|Publication number||US5138778 A|
|Application number||US 07/709,979|
|Publication date||Aug 18, 1992|
|Filing date||Jun 4, 1991|
|Priority date||Jun 11, 1990|
|Also published as||CA2044045A1, CA2044045C, DE69104909D1, DE69104909T2, EP0461959A1, EP0461959B1|
|Publication number||07709979, 709979, US 5138778 A, US 5138778A, US-A-5138778, US5138778 A, US5138778A|
|Original Assignee||Seb, S.A.|
|Export Citation||BiBTeX, EndNote, RefMan|
|Patent Citations (20), Referenced by (23), Classifications (9), Legal Events (6)|
|External Links: USPTO, USPTO Assignment, Espacenet|
The present invention relates to an improved electric steam iron having a demineralizing cartridge.
Known steam irons are equipped with a heating sole-plate having an electric heating resistor, a water reservoir, a steam chamber, and a feed device for supplying water to the steam chamber. This assembly is covered by a protective casing in which a handle for the iron is usually incorporated.
A steam iron of the type just mentioned was proposed in French patent Application No. 89 07580 filed in the name of the present Applicant on Jun. 8, 1989. In addition to the elements referred-to above, this iron has a demineralizing cartridge placed in the water circuit which connects the reservoir to the steam chamber.

════════

**WORK TO COMPLETE**
Using the patent text on an electric steam iron, answer the following:
1. On what date was the application for US5138778 A filed?
2. Which company is listed as the original assignee?
3. Where is the demineralizing cartridge placed in the iron proposed in French patent Application No. 89 07580?

**PROVIDED DATA**
════════

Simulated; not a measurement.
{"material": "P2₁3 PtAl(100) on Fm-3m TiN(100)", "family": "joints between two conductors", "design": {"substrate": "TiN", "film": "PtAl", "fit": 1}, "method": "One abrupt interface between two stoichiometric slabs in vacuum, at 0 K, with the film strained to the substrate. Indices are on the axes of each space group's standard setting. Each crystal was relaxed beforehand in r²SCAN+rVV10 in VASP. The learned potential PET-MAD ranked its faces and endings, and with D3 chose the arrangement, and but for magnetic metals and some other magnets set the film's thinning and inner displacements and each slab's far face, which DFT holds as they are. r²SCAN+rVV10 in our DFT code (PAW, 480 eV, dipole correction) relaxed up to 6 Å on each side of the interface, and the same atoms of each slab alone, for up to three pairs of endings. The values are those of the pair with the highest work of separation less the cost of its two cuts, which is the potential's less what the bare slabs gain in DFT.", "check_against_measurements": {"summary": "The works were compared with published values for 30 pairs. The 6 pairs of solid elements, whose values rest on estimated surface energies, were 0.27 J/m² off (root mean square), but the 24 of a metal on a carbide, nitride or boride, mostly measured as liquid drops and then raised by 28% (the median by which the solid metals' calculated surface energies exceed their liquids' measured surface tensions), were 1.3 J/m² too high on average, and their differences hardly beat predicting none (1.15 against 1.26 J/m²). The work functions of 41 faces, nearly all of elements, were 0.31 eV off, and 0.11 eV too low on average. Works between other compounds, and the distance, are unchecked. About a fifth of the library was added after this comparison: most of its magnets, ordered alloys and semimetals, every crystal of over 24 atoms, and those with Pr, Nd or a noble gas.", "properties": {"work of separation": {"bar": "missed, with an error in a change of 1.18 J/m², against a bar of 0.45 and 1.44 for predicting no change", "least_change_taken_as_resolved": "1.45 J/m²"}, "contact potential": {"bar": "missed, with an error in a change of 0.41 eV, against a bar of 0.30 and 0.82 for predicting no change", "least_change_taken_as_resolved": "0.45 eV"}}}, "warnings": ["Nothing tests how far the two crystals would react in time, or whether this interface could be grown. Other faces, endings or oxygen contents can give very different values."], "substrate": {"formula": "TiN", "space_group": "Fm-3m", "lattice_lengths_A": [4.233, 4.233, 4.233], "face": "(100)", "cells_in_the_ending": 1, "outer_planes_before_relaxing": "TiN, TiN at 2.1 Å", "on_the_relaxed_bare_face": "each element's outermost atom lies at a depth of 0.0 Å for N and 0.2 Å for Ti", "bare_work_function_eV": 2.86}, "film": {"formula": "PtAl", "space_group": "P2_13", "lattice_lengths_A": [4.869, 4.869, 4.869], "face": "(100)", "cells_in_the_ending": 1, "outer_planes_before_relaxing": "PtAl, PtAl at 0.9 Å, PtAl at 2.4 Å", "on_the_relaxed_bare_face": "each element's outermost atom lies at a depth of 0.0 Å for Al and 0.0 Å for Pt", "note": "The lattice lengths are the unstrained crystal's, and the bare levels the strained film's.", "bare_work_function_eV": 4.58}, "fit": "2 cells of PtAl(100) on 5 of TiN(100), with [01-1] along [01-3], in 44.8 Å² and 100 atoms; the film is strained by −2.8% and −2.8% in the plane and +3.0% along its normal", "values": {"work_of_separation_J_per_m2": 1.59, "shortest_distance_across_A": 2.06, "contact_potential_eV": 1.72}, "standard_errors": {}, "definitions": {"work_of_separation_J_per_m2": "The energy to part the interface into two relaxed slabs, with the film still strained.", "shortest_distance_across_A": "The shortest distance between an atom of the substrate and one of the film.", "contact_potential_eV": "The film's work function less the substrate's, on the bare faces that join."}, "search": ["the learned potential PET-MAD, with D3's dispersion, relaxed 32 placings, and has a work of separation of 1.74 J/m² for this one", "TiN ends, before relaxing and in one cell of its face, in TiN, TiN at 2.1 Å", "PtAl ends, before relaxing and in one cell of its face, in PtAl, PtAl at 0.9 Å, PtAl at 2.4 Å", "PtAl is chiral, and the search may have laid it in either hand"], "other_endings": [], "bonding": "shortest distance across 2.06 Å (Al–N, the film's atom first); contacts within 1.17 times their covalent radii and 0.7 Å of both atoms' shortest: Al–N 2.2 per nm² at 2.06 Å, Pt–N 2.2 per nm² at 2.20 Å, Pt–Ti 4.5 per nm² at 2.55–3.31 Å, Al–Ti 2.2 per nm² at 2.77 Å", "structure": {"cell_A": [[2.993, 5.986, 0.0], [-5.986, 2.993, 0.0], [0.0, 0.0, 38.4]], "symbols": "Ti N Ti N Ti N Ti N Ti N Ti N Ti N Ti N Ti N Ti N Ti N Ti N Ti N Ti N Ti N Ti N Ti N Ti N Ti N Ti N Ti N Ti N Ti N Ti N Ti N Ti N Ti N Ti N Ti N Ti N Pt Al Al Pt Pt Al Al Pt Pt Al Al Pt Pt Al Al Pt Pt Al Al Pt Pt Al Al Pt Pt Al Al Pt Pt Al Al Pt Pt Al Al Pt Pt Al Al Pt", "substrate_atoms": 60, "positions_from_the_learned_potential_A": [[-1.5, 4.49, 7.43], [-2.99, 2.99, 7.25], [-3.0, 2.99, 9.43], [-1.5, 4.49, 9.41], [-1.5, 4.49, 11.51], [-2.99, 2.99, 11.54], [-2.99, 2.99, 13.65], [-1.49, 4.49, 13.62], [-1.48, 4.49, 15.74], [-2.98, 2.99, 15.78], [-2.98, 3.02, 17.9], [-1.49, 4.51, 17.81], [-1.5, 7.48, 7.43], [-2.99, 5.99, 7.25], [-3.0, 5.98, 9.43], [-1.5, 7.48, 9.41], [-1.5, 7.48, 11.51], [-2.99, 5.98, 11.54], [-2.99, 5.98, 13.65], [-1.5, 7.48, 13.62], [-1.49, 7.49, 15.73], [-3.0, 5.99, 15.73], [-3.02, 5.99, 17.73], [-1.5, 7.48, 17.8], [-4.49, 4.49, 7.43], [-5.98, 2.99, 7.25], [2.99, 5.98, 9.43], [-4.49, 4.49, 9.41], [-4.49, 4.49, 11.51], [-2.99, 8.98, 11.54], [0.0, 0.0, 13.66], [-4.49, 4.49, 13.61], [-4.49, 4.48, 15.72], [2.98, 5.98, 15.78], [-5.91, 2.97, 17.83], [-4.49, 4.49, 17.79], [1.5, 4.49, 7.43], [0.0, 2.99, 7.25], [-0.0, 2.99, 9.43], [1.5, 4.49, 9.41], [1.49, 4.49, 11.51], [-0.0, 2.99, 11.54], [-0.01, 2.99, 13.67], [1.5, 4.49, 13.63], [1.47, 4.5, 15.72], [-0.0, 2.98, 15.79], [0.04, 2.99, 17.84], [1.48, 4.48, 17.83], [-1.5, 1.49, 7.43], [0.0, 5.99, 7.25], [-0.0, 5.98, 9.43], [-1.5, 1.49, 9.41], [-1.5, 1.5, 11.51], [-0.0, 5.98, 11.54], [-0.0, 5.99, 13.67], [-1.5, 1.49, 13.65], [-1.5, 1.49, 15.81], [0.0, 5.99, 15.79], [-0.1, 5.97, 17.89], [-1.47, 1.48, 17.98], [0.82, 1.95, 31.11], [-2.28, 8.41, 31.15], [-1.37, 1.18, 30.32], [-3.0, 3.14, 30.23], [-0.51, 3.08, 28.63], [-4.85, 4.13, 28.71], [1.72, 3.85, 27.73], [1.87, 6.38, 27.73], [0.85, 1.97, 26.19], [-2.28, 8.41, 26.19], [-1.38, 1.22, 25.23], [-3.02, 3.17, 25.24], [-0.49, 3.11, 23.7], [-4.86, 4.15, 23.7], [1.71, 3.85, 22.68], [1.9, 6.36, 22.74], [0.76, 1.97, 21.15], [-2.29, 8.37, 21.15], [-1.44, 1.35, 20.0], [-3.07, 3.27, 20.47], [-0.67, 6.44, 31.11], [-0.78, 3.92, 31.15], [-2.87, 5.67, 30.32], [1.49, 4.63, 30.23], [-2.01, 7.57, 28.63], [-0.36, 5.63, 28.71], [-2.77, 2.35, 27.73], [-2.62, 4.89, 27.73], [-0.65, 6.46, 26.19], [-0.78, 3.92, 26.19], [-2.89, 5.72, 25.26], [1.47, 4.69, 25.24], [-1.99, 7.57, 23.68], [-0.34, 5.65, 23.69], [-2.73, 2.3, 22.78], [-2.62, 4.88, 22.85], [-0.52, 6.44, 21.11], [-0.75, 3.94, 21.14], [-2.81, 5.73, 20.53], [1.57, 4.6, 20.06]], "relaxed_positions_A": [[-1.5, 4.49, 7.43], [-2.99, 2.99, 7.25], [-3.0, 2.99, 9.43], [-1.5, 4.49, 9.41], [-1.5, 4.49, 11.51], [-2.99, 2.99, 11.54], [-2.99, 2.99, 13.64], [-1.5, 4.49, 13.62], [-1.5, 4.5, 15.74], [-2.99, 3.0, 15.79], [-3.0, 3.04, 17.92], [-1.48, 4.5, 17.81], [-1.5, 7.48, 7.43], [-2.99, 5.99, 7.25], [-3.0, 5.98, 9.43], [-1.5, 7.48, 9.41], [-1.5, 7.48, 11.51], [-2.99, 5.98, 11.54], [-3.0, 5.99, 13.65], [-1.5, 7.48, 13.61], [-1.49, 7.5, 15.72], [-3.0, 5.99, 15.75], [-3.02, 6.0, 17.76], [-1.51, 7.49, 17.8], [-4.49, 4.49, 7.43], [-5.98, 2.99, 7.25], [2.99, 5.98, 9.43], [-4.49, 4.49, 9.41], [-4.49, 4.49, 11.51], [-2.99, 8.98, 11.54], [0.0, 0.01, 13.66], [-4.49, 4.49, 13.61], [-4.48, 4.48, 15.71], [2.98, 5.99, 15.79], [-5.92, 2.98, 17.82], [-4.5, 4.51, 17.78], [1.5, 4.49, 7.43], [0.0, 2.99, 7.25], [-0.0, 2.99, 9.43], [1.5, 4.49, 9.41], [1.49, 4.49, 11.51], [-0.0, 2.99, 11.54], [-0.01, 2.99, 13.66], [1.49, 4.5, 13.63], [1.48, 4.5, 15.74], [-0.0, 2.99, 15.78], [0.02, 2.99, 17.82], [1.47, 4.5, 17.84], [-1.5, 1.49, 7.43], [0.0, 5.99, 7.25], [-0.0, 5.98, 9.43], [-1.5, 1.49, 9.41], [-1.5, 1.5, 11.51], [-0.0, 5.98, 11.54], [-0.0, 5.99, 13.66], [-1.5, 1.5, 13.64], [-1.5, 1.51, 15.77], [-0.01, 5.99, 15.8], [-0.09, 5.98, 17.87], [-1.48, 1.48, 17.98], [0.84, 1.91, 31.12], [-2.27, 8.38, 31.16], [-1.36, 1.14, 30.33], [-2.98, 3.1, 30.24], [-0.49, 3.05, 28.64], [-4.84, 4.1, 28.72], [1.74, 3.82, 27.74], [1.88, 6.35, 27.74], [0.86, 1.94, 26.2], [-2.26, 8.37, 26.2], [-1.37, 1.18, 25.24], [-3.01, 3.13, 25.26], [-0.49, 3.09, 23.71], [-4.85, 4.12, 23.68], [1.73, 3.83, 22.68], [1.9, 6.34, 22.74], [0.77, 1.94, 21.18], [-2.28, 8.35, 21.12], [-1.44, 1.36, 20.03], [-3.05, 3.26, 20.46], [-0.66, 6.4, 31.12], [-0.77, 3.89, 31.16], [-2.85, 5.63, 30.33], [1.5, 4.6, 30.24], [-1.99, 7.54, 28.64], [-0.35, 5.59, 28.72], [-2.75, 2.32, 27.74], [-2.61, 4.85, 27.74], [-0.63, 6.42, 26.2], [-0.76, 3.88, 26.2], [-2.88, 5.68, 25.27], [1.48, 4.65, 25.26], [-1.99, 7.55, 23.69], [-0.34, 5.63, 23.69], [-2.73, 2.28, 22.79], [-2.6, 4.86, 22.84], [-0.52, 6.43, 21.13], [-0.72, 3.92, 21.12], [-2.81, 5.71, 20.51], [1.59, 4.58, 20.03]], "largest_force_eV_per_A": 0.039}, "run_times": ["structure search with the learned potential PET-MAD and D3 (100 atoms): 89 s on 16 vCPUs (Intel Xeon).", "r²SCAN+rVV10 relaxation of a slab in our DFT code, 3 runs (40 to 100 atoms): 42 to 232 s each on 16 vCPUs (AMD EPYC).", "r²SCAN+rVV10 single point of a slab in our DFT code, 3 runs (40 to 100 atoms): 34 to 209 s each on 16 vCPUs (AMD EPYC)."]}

════════

**RESPONSE TO THE EXERCISE**
1. Jun 4, 1991
2. Seb, S.A.
3. In the water circuit which connects the reservoir to the steam chamber